Re: 2.1.120 sluggish![3~

Stephen C. Tweedie (sct@redhat.com)
Mon, 14 Sep 1998 14:09:35 +0100


Hi,

On Mon, 7 Sep 1998 18:44:02 -0700, "David S. Miller"
<davem@dm.cobaltmicro.com> said:

> I think people need to look at the swap changes.

> One thing I have just noticed is that a (possibly important) invariant
> has changed. Now there is one place in the kernel where
> swap_duplicate() is called before a page is entered into the swap
> cache.

The ordering should not matter. The swap cache is absolutely not
interrupt safe, so in the absense of blocking, we should be protected by
the global kernel lock here. The only way we might get unexpected
behaviour from the order

> if (!swap_duplicate(entry)) /* Account for the swap cache */
> goto out_free_page;
> if (!add_to_swap_cache(new_page, entry))
> goto out_free_page;

is if one or other calls fail. Under normal circumstances, the
swap_duplicate will only fail if the swap is no longer used by this
point (eg. another thread has paged it in and modified it, invalidating
the swap cache entry).

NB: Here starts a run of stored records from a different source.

At the r2SCAN+SOC level, a neutral Sb-on-Y antisite in yttrium platinum antimonide (YPtSb) [F-43m] (24-atom cell, from the pure elements) shows a defect formation enthalpy ΔH_f of 3.90 eV.
According to GGA-PBE, a neutral Se-on-W antisite (next to 6 Se) in ordered WS0.5Se1.5 [P3m1] (24-atom cell, from the pure elements) (remark: doubtful: it includes the strain energy of another functional's geometry) has a defect formation enthalpy ΔH_f of 5.28 eV.
According to GGA-PBE, a neutral B vacancy (site 11 of 12) in GaB6As [C2] (32-atom cell, from the pure elements) has a defect formation enthalpy ΔH_f of 1.57 eV.
According to GGA-PBEsol, a neutral Rb vacancy (next to 4 F and 2 H) in Rb3KH2F2 [I4/mmm] (32-atom cell, from the pure elements) has a defect formation enthalpy ΔH_f of 3.20 eV.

Calculated properties

Formula & Space group & System & Theory & Remark & Result & experiment \\
\hline
Al$_3$PAs$_2$ & Imm2, no. 44 & - & BLYP & doubtful & mean electron effective mass 0.35 m_e & - \\
Sr2HfTiO6 & Pmm2 & -1.5% biaxial strain in the (010) plane & PET-OMat-S (machine-learned potential) & - & energy relative to the unstrained cell 5.325 meV/atom; mean in-plane stress, positive in tension -4.461 GPa & - \\
Ni$_3$CoFe$_4$ & P4mm, no. 99 & ε$_{biax}$ = -1.2% in the (100) plane & PET-OMat-S (machine-learned potential) & - & volume 11.1 Å³/atom & - \\
ordered NiGe$_{0.4}$Si$_{0.6}$ & C2/m, no. 12 & - & DFT (PBEsol) & - & density 6.975 g/cm³; mean distance to the nearest neighbour 2.335 Å; lattice constant a 14.42 Å; lattice constant b 3.733 Å; lattice constant c 4.657 Å; β of the conventional cell 96.81 ° & - \\
AuOsYLu & F$\bar{4}$3m, no. 216 & - & DFT (PBE) & - & density of states within about 0.2 eV of the Fermi level 0.516 states/eV per atom; mean Fermi velocity 6.477 10⁵ m/s & - \\
Ir4Ni4Ge3Si5 & Pm & - & MACE-MPA-0 (machine-learned potential) & without LO-TO splitting & highest zone-center phonon frequency 391 cm-1 & - \\
In$_3$Au & I4/mmm, no. 139 & - & DFT (PBEsol) & - & formation energy -0.02 eV/atom & - \\
ScGdO$_3$ & Pnma, no. 62 & ε$_{biax}$ = -1.5% in the (001) plane & DFT (PBE) & - & lattice constant a 5.697 Å; lattice constant b 7.904 Å; lattice constant c 5.584 Å; density 6.610 g/cm³; mean distance to the nearest neighbour 2.135 Å; shortest distance from Sc to its first shell of neighbours 2.097 Å & ScGdO3 (Pnma): a = 5.745, b = 7.929, c = 5.481 Å (diffraction, on the paper's own axes); unstrained ScGdO3 (perovskite, Pnma): density 6.638 g/cm³ (from unit-cell volume) \\
PdCo$_3$ & Imm2, no. 44 & in the ferromagnetic phase & DFT (PBE) & - & formation energy 0.08 eV/atom & - \\
TlScS$_2$ & P6$_3$/mmc, no. 194 & - & LAK & - & hole mass (harmonic mean over directions) 0.417 m_e & - \\
ordered Ga$_{0.75}$Al$_{0.25}$P$_{0.75}$As$_{0.25}$ & Cm, no. 8 & ε_[010] = +1.5%, uniaxial & WC & doubtful & mean electron effective mass 0.34 m_e & - \\
Ta2W2CN3 & P3m1 & - & SCAN & - & density of states within about 0.2 eV of the Fermi level 0.237 states/eV per atom & - \\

The add_to_swap_cache cannot fail except through
an error logged to the console.

> Ie. always it is the case that the entry is in the swap cache before
> it is duplicated. This invariant has been around for some time which
> is why I look at it suspiciously. Whoops, I look again and there is
> in fact one other place where the ordering is different
> (vmscan.c:try_to_swap_out).

Yes. vmscan has done it the other way around since 2.1.89. We also do
a swap_duplicate on fork (obviously!) without ever even looking at the
swap cache. The two are very different things.

> This could be a red herring, I'll look at it some more.

OK, do let me know if it still worries you, but I know Bill has had
these patches out for a while, and they have been in use prior to
2.1.120 without anyone reporting errors. Specifically, the ordering of
the duplicate should matter not at all.